This attitude is captured by one of our founding Fathers.
James Madison, Federalist #46 wrote:Let us not insult the free and gallant citizens of America with the suspicion, that they would be less able to defend the rights of which they would be in actual possession, than the debased subjects of arbitrary power would be to rescue theirs from the hands of their oppressors. Let us rather no longer insult them with the supposition that they can ever reduce themselves to the necessity of making the experiment, by a blind and tame submission to the long train of insidious measures which must precede and produce it. The argument under the present head may be put into a very concise form, which appears altogether conclusive. Either the mode in which the federal government is to be constructed will render it sufficiently dependent on the people, or it will not.
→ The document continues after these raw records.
Relaxed surfaces of BSb4Cu15S20 (I-4)

Miller indices refer to the conventional cell with roughly a = 11.9 Å, c = 10.6 Å. A slab's termination, or an adsorbate's site, needn't be the most stable one. Unless it was free, the lattice is the bulk crystal's, which may come from another functional.

A (312) slab (3 B, 45 Cu, 60 S and 12 Sb atoms), relaxed in r2SCAN with the first 40 atoms held:
120
Lattice="9.8994 0 0 1.4856 24.505 0 0 0 21.647" pbc="T T F"
S 2.861 8.969 10.196
S 7.761 0.465 10.398
S 2.098 5.423 10.448
S 2.34 22.382 10.403
S 1.232 1.51 10.45
S 5.027 2.803 10.496
S 5.634 6.38 10.544
S 9.341 7.748 10.467
S 6.332 10.276 10.504
S 9.862 11.362 10.467
S 3.683 12.711 10.512
S 10.595 15.305 10.501
S 8.444 21.101 10.498
S 7.116 13.883 10.613
S 4.467 16.564 10.616
S 7.508 17.584 10.622
S 1.361 18.768 10.627
S 5.087 19.711 10.647
S 8.455 4.052 10.667
S 5.757 23.632 10.726
Cu 3.54 7.032 11.153
Cu 0.856 9.387 11.158
Cu 4.16 10.563 11.183
Cu 5.002 14.453 11.232
Cu 2.964 20.302 11.235
Sb 9.996 22.82 11.237
Sb 2.757 3.227 11.257
Cu 9.899 5.699 11.284
Sb 7.108 8.131 11.348
Cu 7.796 11.825 11.284
Sb 1.424 13.122 11.294
Cu 8.439 15.621 11.315
Cu 2.306 16.794 11.251
B 5.693 17.951 11.284
Cu 9.078 19.069 11.295
Cu 6.353 21.469 11.308
Cu 3.589 24.077 11.284
Cu 5.722 0.814 11.404
Cu 9.087 2.005 11.424
Cu 6.348 4.39 11.451
S 3.48 1.305 7.444
S 6.987 2.448 7.393
S 0.78 3.759 7.428
S 5.593 12.087 7.439
S 9.379 13.357 7.415
S 6.355 15.92 7.444
S 10.596 20.89 7.37
S 7.903 23.252 7.406
S 11.364 24.495 7.431
S 4.22 4.961 7.518
S 7.755 6.321 7.512
S 9.779 17.046 7.486
S 3.615 18.311 7.467
S 4.282 21.917 7.533
S 1.676 7.625 7.563
S 4.677 8.615 7.631
S 8.458 9.755 7.62
S 2.274 10.694 7.583
S 2.899 14.61 7.689
S 7.068 19.543 7.675
Cu 7.814 0.444 8.051
Cu 1.296 1.608 8.107
Cu 4.907 2.963 8.143
Cu 2.159 5.501 8.11
Cu 10.019 11.223 8.113
Cu 2.162 22.515 8.08
Sb 8.463 4.157 8.205
Cu 5.524 6.587 8.207
Cu 9.426 7.834 8.163
Cu 6.341 10.068 8.175
Cu 3.477 12.531 8.164
Sb 7.141 13.79 8.157
Cu 10.703 15.084 8.181
Sb 1.396 18.761 8.184
Cu 8.453 21.149 8.164
B 2.878 8.983 8.274
Cu 4.229 16.242 8.328
Cu 7.703 17.556 8.345
Sb 5.723 23.69 8.265
Cu 5.024 19.908 8.372
S 5.711 17.945 13.205
S 3.627 6.947 13.463
S 0.677 9.336 13.491
S 4.358 10.438 13.504
S 9.835 5.798 13.57
S 7.845 11.664 13.592
S 5.034 14.235 13.565
S 8.588 15.454 13.625
Cu 6.448 15.909 13.629
S 2.218 16.748 13.597
S 9.223 19.165 13.612
Cu 7.055 19.678 13.602
S 2.913 20.513 13.563
S 6.432 21.794 13.636
S 3.585 24.255 13.598
Cu 9.81 0.128 13.744
S 8.868 2.152 13.747
Cu 4.316 4.835 13.711
Cu 2.226 10.87 13.734
Cu 3.597 18.444 13.651
S 5.854 1.149 13.752
Cu 3.661 1.303 13.785
B 7.061 2.537 13.762
S 2.704 3.304 13.776
Cu 0.53 3.706 13.763
S 6.482 4.289 13.778
S 1.488 12.963 13.836
Cu 2.888 14.669 13.824
S 9.94 22.885 13.771
Cu 7.821 23.507 13.758
Cu 9.209 13.356 13.872
Cu 10.655 20.798 13.851
Cu 5.178 8.427 14.12
Cu 8.426 9.553 14.142
Cu 7.73 6.128 14.219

On the first supposition, it will be restrained by that dependence from forming schemes obnoxious to their constituents. On the other supposition, it will not possess the confidence of the people, and its schemes of usurpation will be easily defeated by the State governments, who will be supported by the people.
Indeed why trust government to secure the rights we hold as citizens? As Madison says, either government is dependent on the electorate or not. If it is, elections will solve almost any representative problems that arise. If not, the combination of local governments and an armed populace will be go a long way to beating back any adventures that a tyrannical Federal government might pursue.
Daryl wrote:My personal guns have been in a national register for decades. Still here & not been "seized" yet.
My "yea!", was just a mischievous impulse, just a gentle tease of some of the ideologues here.